'We've never been here'
Last week, President Joe Biden and former top intelligence officer Rolf Mowatt-Larssen both highlighted the increased threat of Russia using a nuclear weapon. What does that mean for people in Ukraine and across the world?
Hi, it's Julius with an update on Ukraine.
Many security experts have agreed with Biden that the current situation is fraught with potential danger, including if Russian President Vladimir Putin decides to deploy one of the smaller nuclear weapons at his disposal.
The detonation of even one of Russia’s least powerful nukes, they say, could kill potentially tens of thousands of people and render an area unlivable – or certainly inhospitable – for months if not years.

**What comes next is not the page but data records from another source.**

DFT results

HfO2 (Pbcn, SG 60) (+2% biaxial strain relative to the polar phase's (101) plane, lowest-energy orientation for this phase) was studied in r2SCAN+rVV10, where its average AIM (Bader) charge of Hf equals 2.74 e and its average AIM (Bader) charge of O equals -1.37 e.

First-principles data

Formula, Space group, Case, Theory, Result, experimental value
pyrite-type cobalt ditelluride, -, -, PBEsol, lattice constant a 6.204 Å; density 8.739 g/cm³; mean distance to the nearest neighbour 2.554 Å, "a = 6.318 Å (pyrite, synthesized under high pressure); CoTe2 (marcasite, Pnnm): density = 8 g/cm³ (from X-ray cell)"
InGaNAs, P3m1, +1% biaxial strain in the (0001) plane, PBEsol, lattice constant a 3.794 Å; lattice constant c 18.39 Å; density 5.941 g/cm³; mean distance to the nearest neighbour 2.204 Å; shortest distance from Ga to its first shell of neighbours 1.918 Å; longest distance from Ga to its first shell of neighbours 2.444 Å, -
NiCoFe, "P3m1, #156", under uniaxial strain of -3% in the [0001] direction, PBEsol, lattice constant a 2.478 Å; lattice constant c 5.914 Å; density 9.160 g/cm³; mean distance to the nearest neighbour 2.432 Å; shortest distance from Ni to its first shell of neighbours 2.429 Å; longest distance from Ni to its first shell of neighbours 2.478 Å, -
MoTiP, "Pmn21, #31", under biaxial strain of +1.2% in the (001) plane, PBEsol, lattice constant a 3.340 Å; lattice constant b 6.585 Å; lattice constant c 7.751 Å; density 6.811 g/cm³; mean distance to the nearest neighbour 2.445 Å; shortest distance from Ti to its first shell of neighbours 2.405 Å, -
ZrPtS4, P2/m, -, PBE+D3(BJ), lattice constant a 5.608 Å; lattice constant b 3.609 Å; lattice constant c 5.829 Å; density 5.843 g/cm³; mean distance to the nearest neighbour 2.451 Å; β of the conventional cell 92.90 °, -
AlCoSr3O6, "R-3c, #167", -, PBE+U, lattice constant a 9.596 Å; lattice constant c 10.50 Å, -
MoTiSi4, "F222, #22", -, PBE, lattice constant a 4.691 Å; lattice constant b 8.286 Å; lattice constant c 8.560 Å; density 5.114 g/cm³; mean distance to the nearest neighbour 2.517 Å; shortest distance from Ti to its first shell of neighbours 2.553 Å, -
AgAuNi4Sn4, Pm, +1.2% uniaxial strain along [010], LDA, lattice constant a 5.226 Å; lattice constant b 4.264 Å; lattice constant c 7.269 Å; density 10.40 g/cm³; mean distance to the nearest neighbour 2.542 Å; shortest distance from Ni to its first shell of neighbours 2.461 Å, -
AuCuSnBi, P3m1, -, PBE, lattice constant a 4.445 Å; lattice constant c 5.373 Å; density 10.62 g/cm³; mean distance to the nearest neighbour 2.738 Å; shortest distance from Cu to its first shell of neighbours 2.627 Å; longest distance from Cu to its first shell of neighbours 2.853 Å, -
VOF3, P21/c, -0.75% biaxial strain in the (010) plane, PBE+D3(BJ), lattice constant a 4.815 Å; lattice constant b 12.58 Å; lattice constant c 4.755 Å; density 2.984 g/cm³; mean distance to the nearest neighbour 1.713 Å; shortest distance from V to its first shell of neighbours 1.572 Å, "VOF3 (P21/c): a = 5.569, b = 5.007, c = 9.341 Å (single crystal, single-crystal X-ray diffraction, on the paper's own axes); unstrained VOF3 (phase not stated): density = 2.459 g/cm³ (293 K, pycnometry)"
FeCdSi2O6, "C2/c, #15", -, PBE+U, lattice constant a 10.05 Å; lattice constant b 9.290 Å; lattice constant c 5.429 Å; β of the conventional cell 108.7 °, -
Sn6S5Se, "Amm2, #38", -, rev-vdW-DF2, lattice constant a 12.40 Å; lattice constant b 4.114 Å; lattice constant c 11.57 Å; density 5.350 g/cm³; mean distance to the nearest neighbour 2.628 Å; shortest distance from Sn to its first shell of neighbours 2.604 Å, -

First-principles data

crystal	case	theory	shortest Cl(adsorbate)-Pd(surface) bond length [angstrom]
atomic Cl adsorbed on bare Pd(111)	coverage 0.95 per nm²	RPBE	2.48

Calculated properties

Au grown on Pd(100) at 273 K with a deposition rate of 0.0014 ML/s; VASP (PBE); terrace diffusion barrier: 0.601 eV; step-down barrier E<sub>down</sub>: 0.497 eV; log₁₀(N<sub>isl</sub>/cm⁻²): 12.72; uncovered seed fraction at 1 ML: 3.16 %; atoms entering the seed layer via the exchange mechanism: 0.0 %
Cu on Pd(100) at −2% strain, at 290 K and 0.001 ML/s; GGA-PBE; terrace diffusion barrier: 0.634 eV; step-down barrier E<sub>down</sub>: 0.487 eV
silver deposited at 0.05 monolayers per second on the (100) face of silver at 240 K and +2% strain; VASP (PBE); terrace diffusion barrier: 0.470 eV; step-down barrier E<sub>down</sub>: 0.600 eV; log₁₀(N<sub>isl</sub>/cm⁻²): 12.82; uncovered seed fraction at 1 ML: 30.5 %; atoms entering the seed layer via the exchange mechanism: 0.0 %
Cu/Cu(100) (T = 380 K, F = 0.5 ML/s); VASP (PBE); terrace diffusion barrier: 0.547 eV; log₁₀(N<sub>isl</sub>/cm⁻²): 12.51; uncovered seed fraction at 1 ML: 27.7 %; atoms entering the seed layer via the exchange mechanism: 0.0 %
Pd on Pd(100), at 480 K and 0.05 ML/s; VASP (PBE); terrace diffusion barrier: 0.737 eV; log₁₀(N<sub>isl</sub>/cm⁻²): 12.12; uncovered seed fraction at 1 ML: 20.8 %; atoms entering the seed layer via the exchange mechanism: 0.0 %
Pd grown on Rh(100) at 600 K with a deposition rate of 7 ML/s; GGA-PBE; terrace diffusion barrier: 0.725 eV
Cu grown on Rh(100) at 410 K with a deposition rate of 0.05 ML/s; GGA-PBE; terrace diffusion barrier: 0.592 eV; step-down barrier E<sub>down</sub>: 0.484 eV
Rh on Rh(100), at 700 K and 10 ML/s; VASP (PBE); terrace diffusion barrier: 0.800 eV; step-down barrier E<sub>down</sub>: 1.03 eV; log₁₀(N<sub>isl</sub>/cm⁻²): 12.49; uncovered seed fraction at 1 ML: 26.7 %; atoms entering the seed layer via the exchange mechanism: 0.0 %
Computed values

[r²SCAN] CaCu2SiS3Se (Cm): polycrystalline transverse sound velocity = 2.350 km s⁻¹, Debye temperature (elastic) = 288.4 K
[r²SCAN] NbK2Br2I4 (I4/mmm): mean atomic volume = 38 Å3/atom
[GGA-PBEsol] Sc2MgGeN4 (I-42m), -1.5% axial strain along [100] at fixed cross-section: calculated band gap = 2.7 eV
[LDA] VBaNaF6 (P312), (0001) plane strained biaxially by +1%: net spin moment = 0.2 μB per atom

In4TeSe2S (Fmm2, #42), -2% (001) biaxial strain / PET-OMAD-S (machine-learned potential) / ΔE vs. the undeformed cell 4.565 meV per atom / average in-plane stress (tensile positive) -1.381 GPa
Ba2ScSbO6 (P4/mmm, #123), P4/mmm ordering, 67% unlike pairs / DFT-PBE / density ρ 6.227 g cm⁻³ / average distance from each atom to its closest neighbor 2.206 angstrom; vs measured: Ba2ScSbO6 (tetragonal): density 6.54 g/cm³
sodium orthogermanate (P-1, #2) / PBE0@PBE / calculated E_gap 5.37 eV
Sc2Ge2Te5 (P-3m1, #164) / DFT (LDA) / calculated E_gap 0.44 eV
SnSi7C8 (Pm, #6), applied [010]–[001] shear of +4.5% / DFT-r2SCAN / ΔE vs. the undeformed cell 10.32 meV per atom / σ_shear 6.673 GPa
HfSi5N8 (R-3m, #166) / MACE-MPA-0 (machine-learned potential) / G_Hill 203.3 GPa / E_Hill 485.2 GPa / c11 565.4 GPa / c12 135.4 GPa / c13 105.7 GPa / c33 549.0 GPa
Mg2SiSe6S, 2D form, biaxially strained in plane by -1.5% / DFT-PBE (remark: doubtful: the cells may differ in a second way, such as a distortion that only some of them made, so their differences needn't come from the stated change) / average distance from each atom to its closest neighbor 2.350 angstrom / thickness t measured between outermost atomic centres 3.433 angstrom / shortest bond length from Si to its first coordination sphere 2.253 angstrom / d_max from Si to its first coordination shell 2.352 angstrom
BiI (Fm-3m) / r2SCAN+D3(BJ) / electronic density of states near the Fermi level (within about 0.2 eV) 0.802 states/eV per atom / Fermi-surface average of vF 11.03 10⁵ m/s / total-energy difference E − E_C2/m 665.2 meV per atom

Computed values

formula & space group & theory & result \\
\hline
LiNpS2 & I41/amd & r2SCAN & electron mass (in the ab plane) 0.54 m_e; electron mass (along c) 1.0 m_e \\
Cr1 K1 O4 Sn1 & Pm & r²SCAN+U & mean spins with what they induce (Cr) 3 μB \\
Pb2AcFeO6 & R3 & r²SCAN+U shifted to the HSE06 gap & calculated onset above band gap 0.20 eV; onset of direct absorption at 10 per μm 2.90 eV; direct absorption at 589 nm 0.00 per μm; efficiency of an ideal solar cell 0.5 μm thick by direct absorption 13.5 % \\
Cl4 Cu2 K1 Tl1 & I222 & HSE06 & calculated band gap 3.9 eV \\
Al1 Cu1 Pd1 Zr1 & F$\bar{4}$3m & r2SCAN & electrons per atom (filled shells, Al 3p) 2.6; band centre from the Fermi level (filled shells, Al 3p) -2.97 eV \\
YMgGa6 & P4/mmm & r2SCAN & interband ε2 (0.5 eV) 99; interband ε2 (0.75 eV) 83; interband ε2 (1 eV) 53; interband ε2 (1.25 eV) 51; interband ε2 (1.5 eV) 55; interband ε2 (2 eV) 30 \\
Ru1 V1 Zr1 & Imma & r2SCAN & bulk modulus 196 GPa \\
N7 P3 Pu2 & P2$_1$2$_1$2 & r2SCAN & other spins edge below the valence band top 2.17 eV; other spins edge above the conduction band bottom 1.20 eV \\
C$_{20}$H$_{10}$Br$_2$N$_2$ & C2/c & r²SCAN+rVV10 & energy above hull 288 meV/atom; cohesive energy 5.53 eV/atom; density 1.97 g/cm³ \\
In5 Sn1 Y6 & Immm & r2SCAN & resistivity times mean free path along worst axis 24.1 ×10⁻¹⁶ Ω m² \\
Cl7 O1 Sc3 & P3m1 & r²SCAN+rVV10 & electron mass (in the ab plane) 1.7 m_e \\
Na3LiAt4 & Cmmm & r²SCAN shifted to the HSE06 gap+SOC & calculated onset above band gap 0.04 eV; onset of direct absorption at 10 per μm 3.96 eV; direct absorption at 589 nm 0.00 per μm; efficiency of an ideal solar cell 0.5 μm thick by direct absorption 10.6 % \\
Au8 Cr1 Zn2 & C2/m & r2SCAN & electrons per atom (filled shells, Cr 3d) 5.0; band centre from the Fermi level (filled shells, Cr 3d) -1.47 eV; electrons per atom (filled shells, Au 5d) 9.8; band centre from the Fermi level (filled shells, Au 5d) -4.68 eV; electrons per atom (filled shells, Zn 3d) 10; band centre from the Fermi level (filled shells, Zn 3d) -7.78 eV \\
La4Ag3Sb8 & I-42m & r²SCAN+rVV10 & absorption of a small sphere in water (400 to 700 nm) 14 μm²/μm³; absorption of a small sphere in water (700 to 1350 nm) 9.5 μm²/μm³ \\
V3Ru2Rh & P4/mmm & r2SCAN & absorption of a small sphere in water (400 to 700 nm) 8.9 μm²/μm³; absorption of a small sphere in water (700 to 1350 nm) 4.1 μm²/μm³ \\
Ba2ThHfO6 & I4/m & r2SCAN & electrons per atom (filled shells, Ba 5p) 5.9; band centre from the valence band top (filled shells, Ba 5p) -10.90 eV; electrons per atom (filled shells, Th 6d) 1.6; band centre from the valence band top (filled shells, Th 6d) -2.38 eV; electrons per atom (filled shells, Th 5f) 0.7; band centre from the valence band top (filled shells, Th 5f) -1.30 eV \\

We ran MACE-MPA-0 (machine-learned potential) on a Cl$_{Br}$ center in tetragonal CuGaBr$_{4}$ (space group I$\bar{4}$) (1 out of 20) and found that its energy of substitution is -0.29 eV.

When a Vac$_{Sn}$ (q = 0) center (next to 3 Ge and 1 Sn) in monoclinic Sn$_{2}$Ge$_{5}$C (space group Pm) (vs. pure elements, 32 atoms/cell) is calculated with HSE06 (remark: doubtful: it includes the strain energy of another functional's geometry), the ΔE$_{f}$ is 1.00 eV.

When monoclinic La$_{4}$CSe$_{3}$ (space group P2/c) is calculated with r2SCAN, the minimum nearest-neighbour distance is 2.649 angstrom.

We ran r2SCAN on triclinic ordered Cs$_{0.75}$Rb$_{0.25}$BiH (space group P1) and found that its theoretical energy gap is 0.26 eV.

We ran vdW-DF2 on a Ge$_{Si}$ center in monoclinic MgSnSi$_{2}$O$_{7}$ (space group C2) (1 out of 6) and found that its theoretical maximum bandgap in the neighbourhood of the Fermi energy is 3.303 eV and its theoretical gap between the highest occupied and lowest unoccupied levels is 3.303 eV.

When a neutral O interstitial in PbC4O4 (space group I41/amd) (36-atom cell) is calculated with r2SCAN, the total magnetic moment per cell is 2 μ_B and the largest atomic spin magnetic moment is 1.558 μ_B.

We ran PBEsol on the (110) surface of CdSnSb2 (space group I-42d) (4.6 Å film) and found that its theoretical E$_{g}$ (direct) is 0.795 eV.

When a Ni$_{Ge}$ center in β-molybdenum digermanide (1 out of 18) is calculated with LDA, the DOS near E$_{F}$ (about ±0.4 eV) is 0.433 states/eV per atom.

We ran HSE06 on the (010) face of monoclinic Mg$_{3}$Se$_{2}$Te (space group Cc) (slab thickness = 6.5 Å) and found that its theoretical energy gap is 3.33 eV.

When Sn substituting for Sb in NpSb (space group Fm-3m) (1 in 16) is calculated with PBEsol, the energy of substitution is 1.23 eV.

We ran v2-sregTM on cubic MgZrCo$_{2}$ (space group Fm$\bar{3}$m) and found that its DOS near E$_{F}$ (about ±0.2 eV) is 0.328 states/eV per atom and its average v$_{F}$ is 3.263 10⁵ m/s.

When a Mn$_{Ti}$ center in rhombohedral Cr$_{2}$TiTa$_{2}$C$_{5}$ (space group R3m) (1 out of 4) is calculated with MS-PBEl (remark: not the ground state; doubtful: it includes the strain energy of another functional's geometry), the energy of substitution is 2.83 eV.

We ran HSEsol on NaAlPo2 (space group I4/mcm) and found that its net spin moment is 0.00 μB/atom.
When Bi₂AlS₄I (space group C2/m, monoclinic) is calculated with HSE06 hybrid DFT, the calculated minimum direct band gap is 2.32 eV.
We ran HSE06 hybrid DFT on Cs₂CdGeBr₆ (space group P4mm, tetragonal) and found that its calculated bandgap energy is 1.60 eV.
When Ba₃As₂S₈ (space group C2/c, monoclinic) is calculated with r2SCAN meta-GGA, the calculated bandgap energy is 2.05 eV.
We ran HSE06 hybrid DFT on chalcopyrite LiInSe₂ and found that its calculated minimum direct band gap is 2.61 eV. When LiInSe2 (Pna21) is measured, the band gap is 2.8 eV (295 K, optical absorption).
When Ti5Si2C3 (space group R-3m) is calculated with r2SCAN meta-GGA, the volume is 12.3 Å³/atom.
When BiAuF₆ (space group C2/c, monoclinic) is calculated with HSE06 hybrid DFT, the calculated minimum direct band gap is 3.51 eV and the bandgap calculated with spin–orbit coupling (SOC) is 3.53 eV.
We ran GGA-PBE on TlInS₂-III and found that its net spin moment is 0.00 μB/atom.
We ran DD-RSH-CAM with spin-orbit coupling on InSbSe3 (space group Pnma) and found that its calculated bandgap energy is 1.65 eV. Experiment gives it a band gap of 0.92 eV (optical measurement).
We ran r²SCAN+rVV10 on MnCrOCl₅ (space group P1, triclinic) and found that its ΔEf is -1.46 eV/atom.
When SrLaCuFeO5 (space group Pmmm) is calculated with r2SCAN meta-GGA, the net spin moment is 0.00 μB/atom.
We ran r2SCAN meta-GGA on PdSn2Bi (space group P-3m1) and found that its ΔEf is -0.20 eV/atom.
We ran r2SCAN meta-GGA on KTi2H7 (space group Amm2) and found that its ΔEf is -0.32 eV/atom.
We ran r²SCAN+rVV10 on MgBeI4 (space group I-42m) and found that its ΔEf is -0.88 eV/atom.
We ran an optimally tuned hybrid with spin-orbit coupling on Ba2TeF2 (space group I4/mmm) and found that its calculated bandgap energy is 3.79 eV.
When chalcopyrite-type ZnGeP₂ is calculated with GGA-PBE, the volume is 20.5 Å³/atom. In the lab, it shows a volume of 20.05 Å³/atom (diffraction).
When tetragonal MnCuAs is calculated with r2SCAN meta-GGA, the maximum local magnetic moment is 3.48 Bohr magnetons, the magnetisation μ0M is 0.00 T, the magnitude of the spin polarization at the Fermi level is 0.0 % and the energy change from FM to the most stable non-FM ordering is -111 meV per magnetic atom. Experiment gives MnCuAs (tetragonal Cu2Sb type, P4/nmm) an ordered moment of 3.6 μB (film, for Mn, 300 K, neutron diffraction).
When Cs₂P₃ (space group Fmmm, orthorhombic) is calculated with DD-RSH-CAM with spin-orbit coupling, the calculated bandgap energy is 1.94 eV.
When LiLaTiO₄ (space group P4/nmm, tetragonal) is calculated with HSE06 hybrid DFT, the net spin moment is 0.00 μB/atom.
We ran r²SCAN+U on Na₂FeF₄ (space group Pbam, orthorhombic) and found that its calculated bandgap energy is 2.82 eV.
When ScAl2 (space group P63/mmc) is calculated with GGA-PBE, the mass per unit volume is 3.01 g/cm3, the energy relative to competing phases is 6 meV per atom, the E_coh is 4.14 eV/atom and the density of states at the Fermi level is 0.64 per eV per atom. As measured, ScAl2 (Fd-3m) has a density of 3.017 g/cm³ (X-ray density).
We ran r²SCAN+rVV10 on BaP7 (space group P-1) and found that its volume is 26.8 Å³/atom.
When NpMn₂Ge₂ (space group I4/mmm, tetragonal) is calculated with GGA-PBE, the ΔEf is -0.18 eV/atom.
When Cs₂HgFe(CN)₆ (space group Fm3̄m, cubic) (ISPIN = 1) is calculated with r²SCAN+rVV10, the mass per unit volume is 3.61 g/cm3 and the E_coh is 5.18 eV/atom.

DFT results

According to DFT-r2SCAN, Ti4MnPd3 (P4/mmm) has a modulus of rigidity of 57 GPa and a Young's modulus of 153 GPa. At the r2SCAN+rVV10 level, CaAg2S2 (I41/amd) shows a modulus of rigidity of 22 GPa and a Young's modulus of 57 GPa. According to DFT-r2SCAN, CaNb2Ru3 (P4/mmm) has a modulus of rigidity of 75 GPa and a Young's modulus of 191 GPa. According to DFT-r2SCAN, Na5Ca2 (I4/mmm) has a modulus of rigidity of 4 GPa and a Young's modulus of 10 GPa. According to r2SCAN+U, CsFeO2 (Fd-3m) has a modulus of rigidity of 22 GPa and a Young's modulus of 61 GPa. At the r2SCAN+rVV10 level, Cs2TaCl4F2 (C2/m) shows a modulus of rigidity of 6 GPa and a Young's modulus of 16 GPa. At the DFT-r2SCAN level, MgCd2Se2S (Cmc21) shows a modulus of rigidity of 16 GPa and a Young's modulus of 45 GPa. According to DFT-r2SCAN, GdBi3Fe4O12 (Pm) has a modulus of rigidity of 74 GPa and a Young's modulus of 195 GPa. According to r2SCAN+rVV10, Ag2HgSnTe4 (I-42m) has a modulus of rigidity of 13 GPa and a Young's modulus of 34 GPa. At the DFT-r2SCAN level, MnNb3S6 (P6322) shows a modulus of rigidity of 52 GPa and a Young's modulus of 127 GPa. According to DFT-r2SCAN, V2NiGa (Immm) has a modulus of rigidity of 71 GPa and a Young's modulus of 184 GPa. At the DFT-r2SCAN level, Ba4PtZn3 (Pmm2) shows a modulus of rigidity of 7 GPa and a Young's modulus of 18 GPa. At the DFT-r2SCAN level, Ba2CaTeO6 (Fm-3m) shows a modulus of rigidity of 72 GPa and a Young's modulus of 179 GPa. According to DFT-r2SCAN, HgZn2Te3 (Cc) has a modulus of rigidity of 21 GPa and a Young's modulus of 54 GPa. According to r2SCAN+rVV10, Y2SiP (Cmcm) has a modulus of rigidity of 61 GPa and a Young's modulus of 150 GPa. At the DFT-r2SCAN level, Sc2In (P63/mmc) shows a modulus of rigidity of 43 GPa and a Young's modulus of 107 GPa. According to DFT-r2SCAN, Sc5Ga2O2 (Imma) has a modulus of rigidity of 47 GPa and a Young's modulus of 121 GPa. At the r2SCAN+rVV10 level, VS2Br2 (P-1) shows a modulus of rigidity of 15 GPa and a Young's modulus of 36 GPa. According to DFT-r2SCAN, TiVC2 (C2/m) has a modulus of rigidity of 212 GPa and a Young's modulus of 513 GPa. According to DFT-r2SCAN, SrMg2N2 (P-3m1) has a modulus of rigidity of 78 GPa and a Young's modulus of 186 GPa. According to DFT-r2SCAN, Sr5ZnTl4 (P4/mmm) has a modulus of rigidity of 19 GPa and a Young's modulus of 47 GPa. According to DFT-r2SCAN, SrGa2O4 (strontium gallate) (P63) has a modulus of rigidity of 37 GPa and a Young's modulus of 96 GPa. In the lab, NbC (Fm-3m) shows a shear modulus of 182 GPa and a Young's modulus of 580 GPa. At the DFT-r2SCAN level, rock-salt NbC (Fm-3m) shows a modulus of rigidity of 215 GPa and a Young's modulus of 524 GPa. At the r2SCAN+rVV10 level, TlEr3Te2 (C2/m) shows a modulus of rigidity of 34 GPa and a Young's modulus of 87 GPa.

Longtime U.S. defense and intelligence official Elbridge Colby said Putin's longstanding preoccupation with building up Russia's nuclear capabilities, combined with his current predicament in Ukraine, "leads me to think that it is a serious possibility" Putin could detonate some kind of nuclear device, most likely in a battlefield setting.
In an interview with former acting CIA director Michael Morell, Mowatt-Larssen said those within the U.S. and allied governments are monitoring Russian threats, and that they are “preparing for any number of options.”
“We've never been here, in a place where it's clear that it's a possibility,” said Mowatt-Larssen. “And the reasons for it are pretty self-evident, given the extent to which the Russian army is failing, which it is, and the Ukrainians are strengthening, which they are. That makes it more likely because he has fewer and fewer options.”
However, Defense Secretary Lloyd Austin said Wednesday the Pentagon has not seen indications that Putin is preparing to use nuclear weapons.
- NATO defense ministers were meeting Wednesday to coordinate plans for providing Ukraine with more weaponry.
- U.S. officials have made no progress toward freeing WNBA basketball star Brittney Griner from a Moscow prison, President Joe Biden said.